At its core, a CBDC is digital public money, a direct claim on a central bank, designed to complement cash and commercial bank deposits. Unlike cryptocurrencies, CBDCs are issued by the state, anchored to monetary policy and embedded in existing legal frameworks. More than 130 jurisdictions are now exploring or piloting CBDCs, according to international surveys, reflecting growing concern about payment sovereignty, financial stability and reliance on private or foreign infrastructures.
CBDCs as strategic infrastructure
The global push toward CBDCs is not driven only by technology. It is also shaped by geopolitics. Sanctions regimes, the dominance of the US dollar, and dependence on international payment networks such as SWIFT have highlighted how financial infrastructure can be used as a tool of power. In response, several countries have accelerated work on sovereign digital currencies to reduce external dependencies and preserve control over domestic and cross-border payments.
In this context, CBDCs are increasingly viewed as strategic infrastructure. They can enable instant settlement, programmable payments and resilience in times of crisis. At the same time, they allow central banks to modernise public money without handing control to unregulated crypto assets or large private payment platforms.
The digital euro’s role
The digital euro fits squarely within this global trend, but with a distinct European approach. The ECB has consistently framed it as digital cash, designed to ensure that citizens retain access to central bank money as payments become increasingly digital. It is not intended to replace cash, but to complement it and safeguard choice.

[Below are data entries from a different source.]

First-principles data

## K2NaInI4 in P2/m, neutral I-on-In antisite, 32-atom cell, from the pure elements
r2SCAN+D3(BJ)-ATM results
defect formation energy: 1.16 eV

## CsB<sub>3</sub>H<sub>8</sub> in Cmcm, neutral H vacancy (site 2 of 3), relative to the pure elements, supercell of 72 atoms
PBEsol results
defect formation energy: 1.56 eV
compound	space group	method	remark	E_f [eV atom⁻¹]	measured
TiNb₂Se₆	C2/m	HSE06+D3(BJ)	doubtful: it includes the strain energy of another functional's geometry	-1.01	-
Sn₃Au₂	R3̄c	hybrid DFT (HSE06)	doubtful: it includes the strain energy of another functional's geometry	-0.05	-
FeMn₃BC₃	Pm	MACE-MPA-0 (machine-learned potential)	-	0.04	-
Cu₁₂AlTi₃	Fmm2	DFT (PBEsol)	-	-0.13	-
SrAgAuSnS4	C2	DFT (PBEsol)	-	-0.72	-
CaSr₅	P4/mmm	vdW-DF2	doubtful: it includes the strain energy of another functional's geometry	0.01	-
MoTa₃	Pmma	SCAN+rVV10	doubtful: it includes the strain energy of another functional's geometry	-0.10	-
PtCo₂Ni₃	Pm	DFT (PBEsol)	-	-0.01	-
Zn3Si2GeP6	C2	DFT (r2SCAN)	-	-0.32	-
Zn₂Mg₂CdO₅	C2	DFT (PBEsol)	-	-1.87	-
Pd₃Ca₂Si	R3̄m	DFT (PBEsol)	-	-0.83	-
GaAl₂Li₃O₆	Cm	RPA@r2SCAN	-	-2.52	-
ZnNi₂Mo	P4/mmm	DFT (LDA)	doubtful: it includes the strain energy of another functional's geometry	-0.17	-
GaIn₄P₄Sb	Imm2	BEEF-vdW	doubtful: it includes the strain energy of another functional's geometry	-0.17	-
AlZrHf₅As₂	Amm2	hybrid DFT (HSE06)	-	-0.73	-
Ga₂Ru₄Sc₃Hf₃	I4/mmm	r2SCAN+SOC	-	-0.74	-
Sn₂GaSb	I4̄2d	DFT (PBEsol)	-	0.01	-
CoAgCs₂I₅Cl	Cm	DFT (r2SCAN)	-	-1.03	-
Ga₃AlPd₂Pt₂Zr₄	Imm2	hybrid DFT (HSE06)	doubtful: it includes the strain energy of another functional's geometry	-0.96	-
IrMoZrHf	F4̄3m	MACE-MPA-0 (machine-learned potential)	-	-0.56	-
NiVLaP₂	I4̄m2	DFT (r2SCAN)	-	-1.13	-
HgAg₂GeSe₂Te₂	Fmm2	DFT (r2SCAN)	-	-0.17	-
Ga₂BaSe₄	Cccm	AM05	doubtful: it includes the strain energy of another functional's geometry	-1.17	-
In₇N₂P₃As₂	Cm	r2SCAN+D3(BJ)-ATM	-	-0.19	-
Al₂CoPd₆	Fmmm	PET-OMat-S (machine-learned potential)	-	-0.52	-
pyrochlore yttrium iridate	-	DFT (r2SCAN)	-	-2.30	-
Ti₂FeSi₂	C2/m	r2SCAN+rVV10	doubtful: it includes the strain energy of another functional's geometry	-0.67	-
Nb2RhAu2	Immm	rVV10	doubtful: it includes the strain energy of another functional's geometry	-0.18	-
ZnAs₂ (zinc diarsenide)	P4₃2₁2	SCAN+rVV10	doubtful: it includes the strain energy of another functional's geometry	-0.15	ZnAs2 (P21/c): formation enthalpy = -10 kcal/mol (298 K)
Sc₄MgC₂S	P6̄m2	PET-OMat-S (machine-learned potential)	-	-0.86	-
Bi₂STeCl₂	P3m1	r2SCAN+D3(BJ)	-	-0.75	-
Fe2Pd8Ag	C2/m	hybrid DFT (HSE06)	doubtful: it includes the strain energy of another functional's geometry	-0.26	-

- Al<sub>5</sub>GaPAs<sub>5</sub> (space group No. 25), Si<sub>P</sub> defect, 1 in 4: r²SCAN substitution energy 2.37 eV
- Hf<sub>3</sub>Sc<sub>2</sub>N<sub>4</sub> (space group No. 164): r2SCAN+D3(BJ)-ATM+SOC computed band gap 0.00 eV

First-principles data

- Mn at the Σ7 (0001) twist grain boundary in hcp Ru, one solute atom per 1.33 nm²: r²SCAN (remark: only its sign was checked against measurements) Rice-Wang change in cleavage work per impurity atom (negative when embrittling), impurity at its minimum-energy site on either cleaved surface -0.36 eV, solute-induced change in work of separation, with the solute at its most stable site on either fracture surface -0.04 J m⁻²
- Cl substituting for W at the coincidence interface of tetragonal WSi2(110) with Ti-terminated TiN(111), one solute atom per 0.71 nm², matched at 4:9 surface cells, rotated by 0.2°, TiN strained by 1.2% and 0.4%: PBEsol (remark: the same calculation in r2SCAN missed its lab check; an idealized interface, with no sites tried inside the TiN; the conductor would break within itself first) effect of solute on work of separation, per solute atom, Rice-Wang (positive = cohesion-enhancing, negative = embrittling), WSi2-side fracture surface carrying the solute -3.09 eV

Simulation summary

[HSE06+D3] trigonal Ca2SBr2 (space group P-3m1, no. 164): magnetic moment = 0.00 μB per atom
[r2SCAN+rVV10] monoclinic La4Cu2O (space group C2/m, no. 12): volume = 24.2 Å³ per atom
[G₀W₀@r2SCAN (with r2SCAN's spin-orbit coupling added)] SrTeO4 (space group Pbcn): theoretical least direct gap by G0W0 with spin-orbit coupling = 5.44 eV, theoretical excess of the least direct gap over the band gap by G0W0 with spin-orbit coupling = 0.01 eV
[r²SCAN] Ba6Bi6O17 (space group Immm), (011) surface: surface energy = 0.24 J/m²
[r2SCAN+rVV10] tetragonal zirconium(IV) oxide: bulk modulus = 196 GPa; vs measured: ZrO2 (ZrO2 type, 7-coordinated, P21/c): bulk modulus = 210 GPa
[phonons alone in PBEsol, at 300 K] inverse perovskite La3InO: mean free path of electrons at 300 K = 8.2 nm
[PBEsol, with HSE06's band energies] monoclinic BaCaBr4 (space group P2/c, no. 13): acoustic phonons' share of the electrons' resistance, to the nearest 5% = 0.00 %, momentum relaxation time of electrons = 8 fs, electron mobility from full matrix elements, along the best axis = 39 cm²/(V s), size of the Seebeck coefficient with 10¹⁸ electrons per cm³, by that model = 350 μV/K, electrons' density-of-states mass on HSE06's bands = 0.35 mₑ, acoustic phonons' share of the holes' resistance, to the nearest 5% = 0.00 %
[r²SCAN] orthorhombic RbLaF4 (space group Pnma, no. 62): magnetic moment = 0.00 μB per atom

European policymakers also see the digital euro as a response to growing dependence on non European payment providers. Card schemes, wallets and mobile payment apps used across the euro area are largely operated by foreign companies. A digital euro could provide a neutral, pan-European payment option under public governance, supporting the EU’s broader goal of strategic autonomy.
Privacy and trust are central to the project. The ECB has repeatedly stated that the digital euro would offer higher privacy than existing electronic payments, while still complying with anti-money laundering rules. This balance reflects Europe’s regulatory culture, which prioritises consumer protection and data safeguards alongside innovation.
Risks and open questions
Despite its potential, the digital euro raises complex questions. Banks worry about disintermediation if consumers shift deposits into central bank money. Lawmakers debate limits on holdings, offline functionality and the role of intermediaries. Public awareness remains low, and scepticism persists around surveillance and state control.
These challenges explain why progress has been cautious. The ECB is still in a preparation phase, working alongside the European Commission and Parliament on the legal and technical foundations. A final decision on issuance is expected later in the decade.
What is clear is that CBDCs, including the digital euro, are no longer niche experiments. They are becoming a defining feature of the future monetary system. For Europe, the digital euro is less about innovation for its own sake and more about preserving monetary sovereignty, resilience and trust in an era where money itself is being reshaped.